June 22 (NBD) -- Chinese lithium product supplier Tianqi Lithium Corp (Tianqi, 002466.SZ) responded to the inquiry letter from the Shenzhen Stock Exchange (SZSE) about its planned deal to buy stakes in Chile's lithium producer Sociedad Química y Minera de Chile (SQM).

On May 17, Tianqi agreed to buy 62.6 million Class A shares in SQM from Canada-based fertilizer company Nutrien Ltd for about 4.226 billion U.S. dollars. 

According to the announcement from the Chinese lithium producer, aside from the bank loans of 3.5 billion U.S. dollars and already-paid deposit of 325 million U.S. dollars, Tianqi still needs to pay another 401 million U.S. dollars to complete the deal.

To complete the deal, Tianqi has been considering raising money through debt financing as well as equity financing. The company is seeking for the initial public offering in Hong Kong so as to repay the bank loans and reduce assets liabilities ratio.
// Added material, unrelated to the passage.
We ran WC on a MnVO₄(100) slab [Pmn2₁] (d_slab = 7.2 Å) and found that its WF is 5.52 eV. When neutral V_Pb in Pb₂SSe [R-3m] (supercell of 28 atoms) is calculated with DFT (PBEsol), the calculated max. energy gap near E_F is 0.454 eV and the calculated E_gap (HOMO-LUMO) is 0.000 eV. In experiments on undoped PbS0.5Se0.5 (alloy, Fm-3m), the band gap is 0.33 eV (300 K). When Ru₃Co₄ [C2/m] is calculated with DFT-LDA, the closest atom–atom distance is 2.428 Å. When Cu₃Sn [P6₃/mmc] is calculated with PBE+D3, the DOS near E_F (about ±0.2 eV) is 0.262 states/eV per atom. When Mg_V in a sheet of VCl₃ (Mg doping level: 12.5%) is calculated with DFT (PBEsol), the thickness t measured between outermost atomic centres is 2.765 Å, the avg. dopant–NN distance (6 neighbors) is 2.469 Å and the change in the in-plane area per atom is 4.538 %. When S_As (3-fold site) in a sheet of As₂Te₃ (S doping level: 12.5%) is calculated with optB86b-vdW (remark: doubtful), the WF is 4.66 eV. When neutral V_Al (site 3 of 3) in TiAl₃O₆ [R3] (supercell of 40 atoms) is calculated with DFT (PBEsol), the average nearest-neighbor outward relaxation at the defect site is 0.158 Å and the maximum host-atom displacement is 0.254 Å. When a TiGeSi(001) slab [C2/c] (d_slab = 10.7 Å) is calculated with r2SCAN meta-GGA (remark: doubtful: it includes the strain energy of another functional's geometry), the surface energy γ is 1.75 J m-2. When SrLi₄CTe [R3m] is calculated with DFT (PBEsol) (remark: doubtful: it includes the strain energy of another functional's geometry), the enthalpy of formation is -0.19 eV atom⁻¹. We ran DFT (PBEsol) on a Ti₂CuAl(110) slab [Pmmm] (d_slab = 4.6 Å) (remark: doubtful: the cells may differ in a second way, such as a distortion that only some of them made, so their differences needn't come from the stated change) and found that its WF is 4.61 eV. When Sc₂AlInN₄ [Pmm2] is calculated with DFT-LDA, the volume per atom is 10.6 Å^3/atom. We ran r²SCAN+D3(BJ) on a 2D slab of Bi₂Sb₂SeTe₅ [Pm] (3L) (remark: doubtful) and found that its ionisation energy is 5.15 eV. When CdTeMoO₆ [P-42₁m] is calculated with r²SCAN+rVV10, the calculated direct band gap is 3.531 eV. Experiment gives it a band gap of 3.59 eV (tetragonal). When the (110) surface of zircon (ZrSiO₄) (d_slab = 7.0 Å) is calculated with DFT-LDA, the ionisation energy is 8.07 eV. When SnSi₅C₆ [P3m1] is calculated with DFT (PBEsol), the cell length a is 3.158 Å and the lattice constant c is 15.57 Å. We ran DFT (PBE) on neutral V_Ge (site 2 of 3) in Si₃Ge₃N₈ [Pm] (supercell of 28 atoms) and found that its average nearest-neighbor outward relaxation at the defect site is 0.023 Å and its maximum host-atom displacement is 0.215 Å. We ran BLYP on the (10-10) surface of CoAg [R-3m] (6.2 Å film) and found that its WF is 4.15 eV. When a sheet of Al2TeSe [R3m] (2 layers) is calculated with PBE+D3(BJ) (remark: doubtful), the ionisation energy is 5.08 eV. We ran r2SCAN meta-GGA on neutral Liᵢ in La₂ReO₅ [P4/n] (supercell of 32 atoms) and found that its net μ_spin per cell is 0.967 μB and its maximum local spin moment is 0.402 μB. We ran PBE+D3(BJ) on C_N (site 4 of 4) in α-Si₃N₄ (1 in every 16 substituted) and found that its net μ_spin per cell is 1 μB and its maximum local spin moment is 0.231 μB. When BaSr2Zr2SnO9 [Cmmm] is calculated with B3LYP, the calculated band gap is 5.73 eV. When InGaSe2 [P63mc] is calculated with SevenNet-l3i5+D3(BJ) (machine-learned potential), the lowest zone-centre optic mode frequency (negative when imaginary) is 16.96 cm^-1. When VTaC₂ [P4/mmm] is calculated with PET-OMat-S (machine-learned potential), the Hill shear modulus is 190.3 GPa, the Hill Young's modulus E_H is 471.1 GPa, the second-order elastic constant C11 is 551.3 GPa, the second-order elastic constant C12 is 208.9 GPa, the second-order elastic constant C13 is 136.1 GPa and the second-order elastic constant C33 is 630.3 GPa. When Cu_Cd in chalcopyrite CdSiAs₂ [I-42d] (1 in every 8 substituted) is calculated with DFT (PBE), the substitutional energy is 0.84 eV. When the (10-10) surface of silver subfluoride (Ag₂F) (d_slab = 10.2 Å) is calculated with DFT (PBE), the surface energy γ is 0.63 J m-2. We ran PBE+D3(BJ) on Sb_Se in TiMoSe₂Te₂ [P-6m2] (-0.8% biaxial strain in the (0001) plane (indexed on the ordered cell), 1 in 8) and found that its cell length a is 3.381 Å, its lattice constant c is 13.35 Å, its avg. dopant–NN distance (3 neighbors) is 2.739 Å and its relative variation of the volume per atom is -0.095 %. We ran DFT-LDA on WMoC₂ [P-3m1] and found that its cell length a is 2.882 Å and its lattice constant c is 5.682 Å. We ran DFT (PBEsol) on Mn_Cu in Cu₂O [Pn-3m] (1 in every 16 substituted) and found that its substitutional energy is 0.15 eV. We ran PET-MAD-S 1.6 (machine-learned potential) on Ta₈N₅ [P4/mmm] and found that its enthalpy of formation is -0.99 eV atom⁻¹. When FeCoMn2 [F-43m] is calculated with DFT (PBE), the DOS near E_F (about ±0.2 eV) is 1.022 states/eV per atom, the mean carrier speed at the Fermi energy is 1.838 10⁵ m/s, the spin polarization near E_F is 66.55 % and the maximum local spin moment is 2.583 μB. We ran DFT (PBEsol) on Ta2Si [I4/mcm] and found that its enthalpy of formation is -0.60 eV atom⁻¹. Measurements on Ta2Si (I4/mcm) find a formation enthalpy of -30.7 kcal/mol (298 K). When Rb substituting for Cs in Cs2CuF6 [Fm-3m] (12.5% Rb) is calculated with DFT-LDA (remark: doubtful: the average over energy may be far from the value at the Fermi level itself, and can even change the other way), the DOS near E_F (about ±0.4 eV) is 0.490 states/eV per atom.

The deal is expected to expand Tianqi's presence in the global lithium market. Tianqi now is the controlling shareholder of the world's largest primary lithium producer Talison Lithium Inc. 

However, the deal also raised concerns over monopoly.

Chile's National Economic Prosecutor's Office announced on June 15 that it had launched an investigation into the effects that Tianqui's acquisition of SQM can cause to the market, alleging a potential fusion between the two lithium giants would distort the global lithium market.